We don't actually need 1. but it's a good piece of general advice!
So in your case you have already said that $Y \setminus A = U \cap Y$. This means that $Y \cap A^c = U \cap Y$. By taking complements, this implies that $Y^c \cup A = U^c \cup Y^c$. Now intersect both sides with $Y$. You get $A \cap Y = U^c \cap Y$. But $A \subset Y$, so $A \cap Y = A$. So we've shown $A = U^c \cap Y$.

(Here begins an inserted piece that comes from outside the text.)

Calculated properties

According to PBEsol, MoZr2SiO8 (No. 111) (P = 7.5 GPa) has a lattice constant a of 4.984 Å, a lattice constant c of 4.812 Å, a density of 6.037 g/cm³, a mean distance to the nearest neighbour of 1.844 Å and a mean distance from the Mo site to its 4 nearest neighbours of 1.929 Å. According to PBEsol, Zn2Al2O5 (P63/mmc) (at 12 GPa) has a lattice constant a of 3.025 Å, a lattice constant c of 21.92 Å, a density of 5.059 g/cm³, a mean distance to the nearest neighbour of 1.878 Å, a shortest distance from O to its first shell of neighbours of 1.747 Å and a longest distance from O to its first shell of neighbours of 1.966 Å. Experiment gives Ni2In (B8_2, P63/mmc) at ambient pressure a = 4.19, c = 5.16 Å. According to PBE, B82 Ni2In (P = 6 GPa) has a lattice constant a of 4.258 Å, a lattice constant c of 5.170 Å, a density of 9.500 g/cm³ and a mean distance to the nearest neighbour of 2.501 Å. According to PBE, HgZnSSe (No. 160) (biaxial ε∥ = +3%, (0001) plane) has a lattice constant a of 4.229 Å, a lattice constant c of 20.20 Å, a density of 6.002 g/cm³, a mean distance to the nearest neighbour of 2.507 Å, a shortest distance from Se to its first shell of neighbours of 2.468 Å and a longest distance from Se to its first shell of neighbours of 2.670 Å. At the PBEsol level, CuAl3 (No. 164) shows a lattice constant a of 2.794 Å, a lattice constant c of 8.730 Å, a density of 4.065 g/cm³, a mean distance to the nearest neighbour of 2.642 Å and a shortest distance from Cu to another atom of 2.591 Å. Experiment gives unstrained LiFeAs (P4/nmm) a = 3.768, c = 6.315 Å (100 K, diffraction). According to PBEsol, LiFeAs (P4/nmm) (+1.5% uniaxial strain along [001]) has a lattice constant a of 3.733 Å, a lattice constant c of 6.187 Å, a density of 5.304 g/cm³, a mean distance to the nearest neighbour of 2.458 Å, a shortest distance from As to its first shell of neighbours of 2.323 Å and a longest distance from As to its first shell of neighbours of 2.323 Å. At the PBE level, Pb3ZrTi2O9 (No. 35) shows a lattice constant a of 5.574 Å, a lattice constant b of 16.72 Å, a lattice constant c of 4.594 Å, a density of 7.388 g/cm³, a mean distance to the nearest neighbour of 2.018 Å and a shortest distance from O to its first shell of neighbours of 1.743 Å. Measurements on Ni3Fe (Pm-3m) find a = 3.54 Å (L1_2). According to PBEsol, awaruite (Ni3Fe) has a lattice constant a of 3.488 Å, a density of 9.078 g/cm³ and a mean distance to the nearest neighbour of 2.466 Å. At the r²SCAN level, Ca3GeS (No. 74) (ε_[010] = -1.5%, uniaxial) shows a lattice constant a of 7.295 Å, a lattice constant b of 10.58 Å, a lattice constant c of 7.302 Å, a density of 2.651 g/cm³, a mean distance to the nearest neighbour of 2.765 Å and a shortest distance from Ca to its first shell of neighbours of 2.702 Å. Experimentally, AgCuS (Cmcm) has a = 4.06, b = 6.66, c = 7.99 Å (diffraction, on the paper's own axes) and a density of 6.194 g/cm³ (stromeyerite, X-ray density). At the r²SCAN level, silver copper sulfide (No. 63) shows a lattice constant a of 3.936 Å, a lattice constant b of 6.764 Å, a lattice constant c of 8.256 Å, a density of 6.149 g/cm³, a mean distance to the nearest neighbour of 2.317 Å and a shortest distance from Cu to its first shell of neighbours of 2.256 Å. According to PBEsol, LuAuSn (P63mc) (at 1.5 GPa) has a lattice constant a of 4.580 Å, a lattice constant c of 7.170 Å, a density of 12.51 g/cm³, a mean distance to the nearest neighbour of 2.801 Å, a shortest distance from Sn to its first shell of neighbours of 2.746 Å and a longest distance from Sn to its first shell of neighbours of 3.291 Å. At the PBE+D3(BJ) level, HfPtS2Se2 (No. 6) shows a lattice constant a of 5.793 Å, a lattice constant b of 3.649 Å, a lattice constant c of 5.946 Å, a density of 7.869 g/cm³, a mean distance to the nearest neighbour of 2.479 Å and a β of the conventional cell of 90.79 °. At the PBE+U level, Gd2Mn3Sb4S12 (Cm) shows a lattice constant a of 19.99 Å, a lattice constant b of 3.867 Å, a lattice constant c of 14.90 Å and a β of the conventional cell of 126.8 °. According to r²SCAN, HfNb7C2N6 (No. 25) (biaxial ε∥ = -2.4%, (100) plane) has a lattice constant a of 4.453 Å, a lattice constant b of 4.312 Å, a lattice constant c of 8.802 Å, a density of 9.207 g/cm³, a mean distance to the nearest neighbour of 2.161 Å and a shortest distance from Nb to its first shell of neighbours of 2.156 Å. Measurements on Ru (P63/mmc) find a = 2.706 Å (hexagonal close-packed) and a density of 12.2 g/cm³ (hcp, 293 K). According to PBEsol, ruthenium has a lattice constant a of 2.692 Å, a lattice constant c of 4.243 Å, a density of 12.61 g/cm³, a mean distance to the nearest neighbour of 2.630 Å, a shortest distance from Ru to its first shell of neighbours of 2.630 Å and a longest distance from Ru to its first shell of neighbours of 2.692 Å. In the lab, MoO3 (P21/m) shows a = 3.954, b = 3.687, c = 7.095 Å (on the paper's own axes). In the lab, unstrained MoO3 (molybdite, orthorhombic, Pnma) shows a density of 4.692 g/cm³ (294 K). According to rVV10, MoO3-II (P21/m) (-0.8% uniaxial strain along [010]) has a lattice constant a of 3.951 Å, a lattice constant b of 3.686 Å, a lattice constant c of 7.286 Å, a density of 4.628 g/cm³, a mean distance to the nearest neighbour of 1.775 Å and a shortest distance from Mo to its first shell of neighbours of 1.692 Å. According to r2SCAN+rVV10, Si4C3Ge (No. 160) has a lattice constant a of 3.032 Å, a lattice constant c of 40.23 Å, a density of 3.438 g/cm³ and a mean distance to the nearest neighbour of 1.945 Å. When WPO5 (Pnma) is measured, a = 11.188, b = 5.228, c = 6.558 Å (single crystal, single-crystal X-ray diffraction at room temperature, on the paper's own axes). At the PBEsol level, WPO5 (No. 62) (ε_[010] = +1%, uniaxial) shows a lattice constant a of 11.21 Å, a lattice constant b of 5.377 Å, a lattice constant c of 6.608 Å, a density of 4.917 g/cm³, a mean distance to the nearest neighbour of 1.626 Å and a shortest distance from O to its first shell of neighbours of 1.525 Å. Experiment gives unstrained NaYbS2 (R-3m) a = 3.904 Å (tabulated as the in-plane octahedron edge). According to r²SCAN, NaYbS2 (No. 166) (ε_[0001] = +2%, uniaxial) has a lattice constant a of 3.880 Å, a lattice constant c of 20.16 Å, a density of 4.930 g/cm³, a mean distance to the nearest neighbour of 2.750 Å, a shortest distance from Na to its first shell of neighbours of 2.913 Å and a longest distance from Na to its first shell of neighbours of 2.913 Å. At the r2SCAN+rVV10 level, WPtS2Se2 (No. 12) (P = 1 GPa) shows a lattice constant a of 12.34 Å, a lattice constant b of 3.470 Å, a lattice constant c of 6.314 Å, a density of 8.289 g/cm³, a mean distance to the nearest neighbour of 2.437 Å and a shortest distance from Pt to its first shell of neighbours of 2.409 Å. At the PBE level, Ti4C3N (No. 166) (biaxial ε∥ = +1.5%, (0001) plane) shows a lattice constant a of 3.096 Å, a lattice constant c of 29.64 Å, a density of 4.890 g/cm³, a mean distance to the nearest neighbour of 2.155 Å, a shortest distance from Ti to its first shell of neighbours of 2.139 Å and a longest distance from Ti to its first shell of neighbours of 2.200 Å. According to PBE, Nd2Ni3Al5Pb4 (No. 63) has a lattice constant a of 16.98 Å, a lattice constant b of 7.887 Å and a lattice constant c of 9.402 Å. At the PBEsol level, Sr2TiZrO6 (No. 123) (P = 6 GPa) shows a lattice constant a of 3.988 Å, a lattice constant c of 7.911 Å, a density of 5.414 g/cm³, a mean distance to the nearest neighbour of 2.111 Å, a shortest distance from Sr to its first shell of neighbours of 2.736 Å and a longest distance from Sr to its first shell of neighbours of 2.883 Å. In experiments on PbHfS3 (Pnma), a = 8.988, b = 3.739, c = 13.924 Å (diffraction, on the paper's own axes). In experiments on unstrained PbHfS3 (orthorhombic, Pnma), the density is 6.84 g/cm³ (X-ray density). At the PBE level, PbHfS3 (No. 62) (ε_[010] = -1%, uniaxial) shows a lattice constant a of 9.343 Å, a lattice constant b of 3.750 Å, a lattice constant c of 14.21 Å, a density of 6.429 g/cm³, a mean distance to the nearest neighbour of 2.580 Å and a shortest distance from S to its first shell of neighbours of 2.516 Å. Experimentally, SnSb2Te4 (trigonal, R-3m) has a density of 6.493 g/cm³ (calculated from lattice parameters). At the r²SCAN level, SnSb2Te4 (No. 119) shows a lattice constant a of 6.182 Å, a lattice constant c of 12.33 Å, a density of 6.149 g/cm³ and a mean distance to the nearest neighbour of 3.065 Å. According to PBEsol, Al2PAs (R3m) (+0.5% biaxial strain in the (0001) plane) has a lattice constant a of 3.961 Å, a lattice constant c of 19.26 Å, a density of 3.042 g/cm³, a mean distance to the nearest neighbour of 2.397 Å, a shortest distance from As to its first shell of neighbours of 2.440 Å and a longest distance from As to its first shell of neighbours of 2.457 Å. At the r2SCAN+rVV10 level, Ge2Sb4SeTe7 (Cm) (-0.8% uniaxial strain along [010]) shows a lattice constant a of 28.03 Å, a lattice constant b of 4.181 Å, a lattice constant c of 7.304 Å, a density of 6.252 g/cm³, a mean distance to the nearest neighbour of 2.939 Å and a shortest distance from Te to its first shell of neighbours of 2.801 Å. According to r²SCAN, an atomically thin sheet of WMoReS6 (uniaxial strain εyy = +2.4%, y in-plane and ⊥ shortest lattice vector) has a lattice constant a of 3.153 Å, a lattice constant b of 17.20 Å, a mean distance to the nearest neighbour of 2.392 Å, a height between the outermost atoms of 3.115 Å, a shortest distance from W to its first shell of neighbours of 2.412 Å and a longest distance from W to its first shell of neighbours of 2.417 Å. According to LDA, Ba2LaFe3O9 (P-3m1) (-1% uniaxial strain along [11-20]) has a lattice constant a of 5.423 Å, a lattice constant c of 6.627 Å, a density of 7.179 g/cm³, a mean distance to the nearest neighbour of 2.060 Å, a shortest distance from La to its first shell of neighbours of 2.618 Å and a longest distance from La to its first shell of neighbours of 2.712 Å. According to r²SCAN, In2Ga2AlP5 (No. 160) (biaxial ε∥ = -1.2%, (0001) plane) has a lattice constant a of 3.934 Å, a lattice constant c of 49.30 Å, a density of 4.154 g/cm³, a mean distance to the nearest neighbour of 2.400 Å, a shortest distance from Al to its first shell of neighbours of 2.365 Å and a longest distance from Al to its first shell of neighbours of 2.393 Å. At the PBEsol level, Sc3InN4 (C2/m) (+2% biaxial strain in the (001) plane) shows a lattice constant a of 10.76 Å, a lattice constant b of 3.267 Å, a lattice constant c of 5.470 Å, a density of 5.369 g/cm³, a mean distance to the nearest neighbour of 2.214 Å and a shortest distance from In to its first shell of neighbours of 2.285 Å. According to PBE, Ni2Cu3Al (Pm) (-1.2% biaxial strain in the (001) plane) has a lattice constant a of 4.312 Å, a lattice constant b of 2.595 Å, a lattice constant c of 12.71 Å, a density of 7.826 g/cm³, a mean distance to the nearest neighbour of 2.495 Å and a shortest distance from Ni to its first shell of neighbours of 2.454 Å.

A: So we know $A \subseteq Y\tag{1}$ and $Y \setminus A= U \cap Y\tag{2}$
We want to show $U^\complement \cap Y = A\tag{3}$
So let $x \in A$, then for sure $x \in Y$ and if $x \in U$ would hold, $x \in Y\setminus A$ by $(2)$ so $x \notin A$, contradiction. So $x \notin U$ and hence $x \in Y \cap U^\complement$ and we have shown one inclusion of $(3)$. Conversely, if $x \in Y \cap U^\complement$ then $x \in Y$ and $x \notin U$. So $x \notin Y \setminus A$ and this can happen only if $x \in A$ and so the other inclusion is also clear.
In case of doubt try the two inclusion method...